You are so right about the "decadance"...the tables are spaced so far apart - it's rare to get that kind of privacy in HK. And the jade place settings, as well as the wooden rack on which the petit fours are placed... and the view is also fantastic.
My favorite Chinese in a hotel has to be Yan Toh Heen at the Inter-Con. I have been a fan ever since I moved to HK more than 10 years ago, and the restaurant continues to deliver even after its name change as a result of hotel changing hands.
Second fav would be Golden Leaf at the Conrad. Haven't yet trid Long King Heen at Four Seasons.
Would avoid One Harbour Road at Grand Hyatt - heard many poor reviews lately. My last meal there in December wasn't great.
I agree with HK traveller's recommendation of Long King Heen in the 4 Season. Very nouveau and innovative with some of their dim sum items.

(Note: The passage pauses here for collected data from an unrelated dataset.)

None of the values below was calculated or measured; each is a machine-learned estimate of what the named method would yield. Some random noise has been added.

Estimated bulk-to-interface transfer energy (dopant energy at the best interface site minus that in the semiconductor) for a single Sc interstitial at the buried interface of MgPd-covered Si(111) (remark: an idealized interface) (ML-predicted r2SCAN meta-GGA): -2.00 eV.
Going by ML-predicted r2SCAN meta-GGA, the segregation energy for the H interstitial at the plane of contact between NiZn (relaxed from COD 1538139) and Si(001) (remark: an idealized interface) should be about -1.19 eV.
According to ML-predicted r2SCAN meta-GGA, the bulk-to-interface transfer energy (dopant energy at the best interface site minus that in the semiconductor) for an interstitial Hf atom at the YPb2 (relaxed from COD 1523371)/Si(111) interface (remark: an idealized interface) equals -2.59 eV.
The ML-predicted r2SCAN meta-GGA number for the interfacial segregation energy (energy at the preferred interface site, taking the semiconductor interior as zero) of Te occupying one Si site at the interface between W and Si(111) (remark: an idealized interface) is -2.0 eV.
The ML-predicted r2SCAN meta-GGA prediction for the minimum segregation energy (interface minus semiconductor interior, at the most favourable site) of Al on the Si sublattice placed at the a-Y0.8Ta0.2O1.7-on-SiGe3(001) interface (remark: an idealized interface; a learned potential made the glass) is -0.2 eV.
In the case of a single W interstitial placed at the Hf3Ge2 (U3Si2 type)-on-Si(001) interface (remark: an idealized interface), the dopant segregation energy (positive if the dopant prefers the semiconductor interior to every interface site) from ML-predicted r2SCAN meta-GGA is -3.3 eV.
These calculated values have been blurred a little, so none is exact

Formula & Space group & Case & Method & Remark & Association energy (Li$_\text{Ga}^{0}$ + S$_\text{O}^{4+}$ ⇌ (Li$_\text{Ga}$-S$_\text{O}$)$^{4+}$, > 0 is attractive) [eV] \\
\hline
β-Ga2O3 & C2/m & Li on Ga's site next to S on O's site & approximate HSE06 & Li_Ga–S_O(+4) has rearranged away from the named sites; S_O(+4) may not be converged; the host may rearrange around S_O(+4) & 6.5 \\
Machine-learning estimates, not calculations

[estimated HSE06] silicon, nearest-neighbor pair of a Ni atom at an interstitial site and an extra, interstitial Li atom: complex binding energy, Li_i(+1) + Ni_i(0) → Li_i–Ni_i(+1) = 0.08 eV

Rough figures, taken from calculations and perturbed at random

[approximate HSE06] Si (silicon), complex of substitutional Ge and a H interstitial defect: binding energy (positive if they attract) (between neutral defects) = -0.38 eV
[approximate HSE06] monoclinic hafnium oxide, complex of Ba substituting for Hf and W substituting for Hf: transition level above valence band (+1/0) = 1.7 eV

Estimated by a model fitted to DFT

{"compound": "h-BN", "system": "Na substitutional on B adjacent to a B-site vacancy (Na_B–V_B)", "method": "ML-HSE06", "binding energy E_b (neutral defects, positive if bound) [eV]": 4.54}
{"compound": "tetragonal rutile SnO2", "system": "B substitutional on Sn adjacent to interstitial N (B_Sn–N_i)", "method": "ML-predicted HSE06", "binding energy E_b (neutral defects, positive if bound) [eV]": 2.98}
{"compound": "GaN", "system": "Ga antisite on the N site adjacent to interstitial F (Ga_N–F_i)", "method": "surrogate HSE06", "remark": "shallow levels aren't counted", "(+5/+3) defect level above the top of the valence band [eV]": 0.19}
{"compound": "β-Si3N4", "system": "C_i migration, charge state -2", "method": "ML-estimated r2SCAN", "migration barrier [eV]": 0.97}
{"compound": "monoclinic HfO2", "system": "Fe substitutional on Hf adjacent to a P substitutional on Hf (Fe_Hf–P_Hf)", "method": "ML-HSE06", "remark": "shallow levels aren't counted", "(-1/-3) defect level above the top of the valence band [eV]": 4.45}
{"compound": "InGaZnO4", "space_group": "P2/m", "system": "Fe substitutional on Zn adjacent to a Ti substitutional on Zn (Fe_Zn–Ti_Zn), long-range-ordered alloy", "method": "ML-predicted HSE06", "binding energy E_b (Fe_Zn× + Ti_Zn•• ⇌ (Fe_Zn-Ti_Zn)••, positive if bound) [eV]": 0.16}
{"compound": "CdTe", "system": "Sb_i migration, charge state -1", "method": "estimated r2SCAN", "migration barrier [eV]": 0.69}
{"compound": "C", "space_group": "Fd-3m", "system": "Si on C's site next to interstitial C", "method": "estimated HSE06", "remark": "shallow levels aren't counted", "(-1/-2) defect level above the top of the valence band [eV]": 4.59}
{"compound": "zinc-blende GaAs", "space_group": "F-43m", "system": "Na on Ga's site next to a vacancy of Ga", "method": "ML-estimated HSE06", "binding energy E_b (Na_Ga′′ + V_Ga′′ ⇌ (Na_Ga-V_Ga)′′′′, positive if bound) [eV]": -0.55}
{"compound": "ordered ferroelectric HfZrO4", "system": "Cu_i migration, charge state +2", "method": "ML-predicted r2SCAN", "migration barrier [eV]": 1.72}
{"compound": "cubic In2O3", "system": "In-site vacancy adjacent to interstitial Cu (V_In–Cu_i)", "method": "surrogate HSE06", "remark": "shallow levels aren't counted", "donor ionization energy (+1/0) [eV]": 1.53}
{"compound": "rutile TiO2", "system": "Ru_i migration, charge state +3", "method": "ML-r2SCAN", "migration barrier [eV]": 2.16}
{"compound": "AlN", "system": "As substitutional on N adjacent to interstitial Cr (As_N–Cr_i)", "method": "ML-HSE06", "remark": "shallow levels aren't counted", "acceptor ionization energy (0/-1) [eV]": 5.31}
{"compound": "bulk 2H-WSe2", "system": "Sb_i migration, charge state +3", "method": "estimated HSE06", "migration barrier [eV]": 1.58}
{"compound": "tetragonal SrTiO3", "space_group": "I4/mcm", "system": "Sc substitutional on Ti adjacent to a Sn substitutional on Ti (Sc_Ti–Sn_Ti)", "method": "ML-HSE06", "binding energy E_b (Fermi level at the host's own trapped hole's level, positive if bound) [eV]": -0.19}
{"compound": "Si", "system": "substitutional C impurity adjacent to interstitial vanadium", "method": "surrogate HSE06", "binding energy E_b (C_Si× + vanadium_i× ⇌ (C_Si-vanadium_i)×, positive if bound) [eV]": 0.26}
Machine-learning estimates, not calculations

| crystal | theory | remark | result |
|---|---|---|---|
| sodium(110) bonded to TiSi-ended pentatitanium trisilicide (0001) | ML-r2SCAN+rVV10 | this method has passed no lab check, and failed one on pairs that react | separation work 1.21 J/m2 |
| P6_3/mmc AuSn(0001) deposited on Cmcm nickel monoboride (111) | ML-r2SCAN+rVV10 | - | ideal work of separation (W_sep) 2.11 J/m2 |
| P63/mmc Hf(10-11) on Fm-3m TbN(100) | ML-r2SCAN+rVV10 | this method failed a lab check: work of separation | ideal work of separation (W_sep) 2.99 J/m2 |
| Pm-3n niobium-tin(110) deposited on Pnma NdRhO3(100) | ML-r2SCAN+rVV10 | this method failed a lab check: work of separation | ideal work of separation (W_sep) 5.05 J/m2 |
| P6_3/mmc scandium monotelluride (10-13) deposited on P6_3/mmc manganese telluride (0001) | ML-r2SCAN+rVV10 | this method failed a lab check: work of separation | ideal work of separation (W_sep) 1.06 J/m2 |
| Fm-3m CrN(100) on Fd-3m Co3O4(100) | ML-r2SCAN+rVV10 | - | ideal work of separation (W_sep) 2.27 J/m2 |
| Pnnm calcium chloride (010) deposited on Pa-3 platinum diarsenide (110) | ML-r2SCAN+rVV10 | - | ideal work of separation (W_sep) 0.69 J/m2 |
| P6_3/mmc PtSn(10-10) deposited on Im-3m chromium(100) | ML-r2SCAN+rVV10 | - | ideal work of separation (W_sep) 2.69 J/m2 |
| R3m nickel(II) sulfide (02-21) deposited on Fm-3m holmium monosulfide (100) | ML-r2SCAN+rVV10 | - | ideal work of separation (W_sep) 1.68 J/m2 |
| P-62m Pt2Ge(10-10) on R-3m NaHoS2(0001) | ML-r2SCAN+rVV10 | this method failed a lab check: work of separation | ideal work of separation (W_sep) 0.61 J/m2 |
| Fd-3m LuIr2(100) deposited on Imm2 copper germanium telluride (101) | ML-r2SCAN+rVV10 | - | ideal work of separation (W_sep) 2.87 J/m2 |
| Pm-3m Ti3AlC(100) deposited on P4/nmm lanthanum oxyfluoride (101) | ML-r2SCAN+rVV10 | this method failed a lab check: work of separation | ideal work of separation (W_sep) 1.27 J/m2 |
| I4/mmm WSi2(001) on I-42m Cu2CdGeTe4(001) | ML-r2SCAN+rVV10 | this method failed a lab check: work of separation | ideal work of separation (W_sep) 1.29 J/m2 |
| Cmcm FeAl6(111) deposited on P6_222 niobium disilicide (10-10) | ML-r2SCAN+rVV10 | - | ideal work of separation (W_sep) 2.91 J/m2 |
| tantalum(110) bonded to lanthanum gallate (120) | ML-r2SCAN+rVV10 | this method failed a lab check: a work of adhesion's change between two substrates | separation work 2.61 J/m2 |
| Fm-3m sodium fluoride (100) deposited on P-4m2 CdZnTe2(001) [zincblende (100)] | ML-r2SCAN+rVV10 | - | ideal work of separation (W_sep) 0.38 J/m2 |
| Fm-3m calcium(111) deposited on Fm-3m vanadium dihydride (111) | ML-r2SCAN+rVV10 | - | ideal work of separation (W_sep) 1.56 J/m2 |
| P4/mmm titanium aluminide (110) deposited on Pbam Bi2Al4O9(001) | ML-r2SCAN+rVV10 | this method failed a lab check: work of separation | ideal work of separation (W_sep) 1.32 J/m2 |
| I41/amd YSi2(101) on Pnma CuSbS2(001) | ML-r2SCAN+rVV10 | this method failed a lab check: work of separation | ideal work of separation (W_sep) 1.41 J/m2 |
| P6_3/mmc cobalt(0001) deposited on Fddd titanium disilicide (010) | ML-r2SCAN+rVV10 | - | ideal work of separation (W_sep) 3.89 J/m2 |
| I4_1/amd tin(101) deposited on P6/mmm LaGa2(10-11) | ML-r2SCAN+rVV10 | - | ideal work of separation (W_sep) 1.6 J/m2 |
| I4/m Ti5Te4(110) deposited on P2_1/c lanthanum oxyorthosilicate (100) | ML-r2SCAN+rVV10 | this method failed a lab check: work of separation | ideal work of separation (W_sep) 0.71 J/m2 |
| P4_2/mnm iridium oxide (101) deposited on Pnma titanium monoboride (001) | ML-r2SCAN+rVV10 | - | ideal work of separation (W_sep) 4.94 J/m2 |
| P6_422 tantalum disilicide (0001) deposited on I4/m digallium pentatelluride (100) | ML-r2SCAN+rVV10 | this method failed a lab check: work of separation | ideal work of separation (W_sep) 1.4 J/m2 |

For Cantonese, I'd like to add Golden Leaf in the Conrad and Ming Court in the Langham Place Hotel to the list. Both I find serve better tasting food than Spring Moon. Yes, Soupnoodles, I also think Springmoon has gone downhill or may be, they are just the same as before but got eclipsed by some of the up and coming ones like T'ang Court?
re: Charles Yu
My first post!
T'ang Court at the Langham Hotel actually opened up over 17 years ago.
Unfortunately, the hotel has changed names 3 or 4 times since I've been living here. If memory serves me correctly, they were one of the 1st restaurants to serve a whole chicken cooked the same way as Peking Duck!
Most of the staff have been there since day one and they always make you feel very welcome. It's our favorite restaurant to go to when we like to 'splash' out and buy dinner for a few friends.
We did visit Four Seasons last Easter Monday but didn't enjoy one little bit. Some dim sum dishes came out cooler than one would have expected for this class of establishment. They were quickly replaced though without any fuss.
Some of the customers though did tend to have 'pigeon eyes' thinking that they were better than the rest of the guests. I have no time for these people!
Love reading all the posts here and look forward to trying out Chicago eateries when I relocate in May.
I've had good experiences with the following: Yan Toh Heen in the Inter-Continental, sort of new-wave high end Cantonese, for both dinner and dim sum, though most of my visits were before the name change; dim sum at the Island Shangri-La, and, one of my favorites, T'ang Court at the Langham hotel in TST (not sure that's a 5 star hotel, but it seems fancy), for dinner. I've also had great dim sum at Spring Moon in the Peninsula as recently as last January, but there has been some word that the place has gone downhill of late, and have not returned to check it out.
I think you'll find that northern and Szechuan is rare in the 5 star hotels.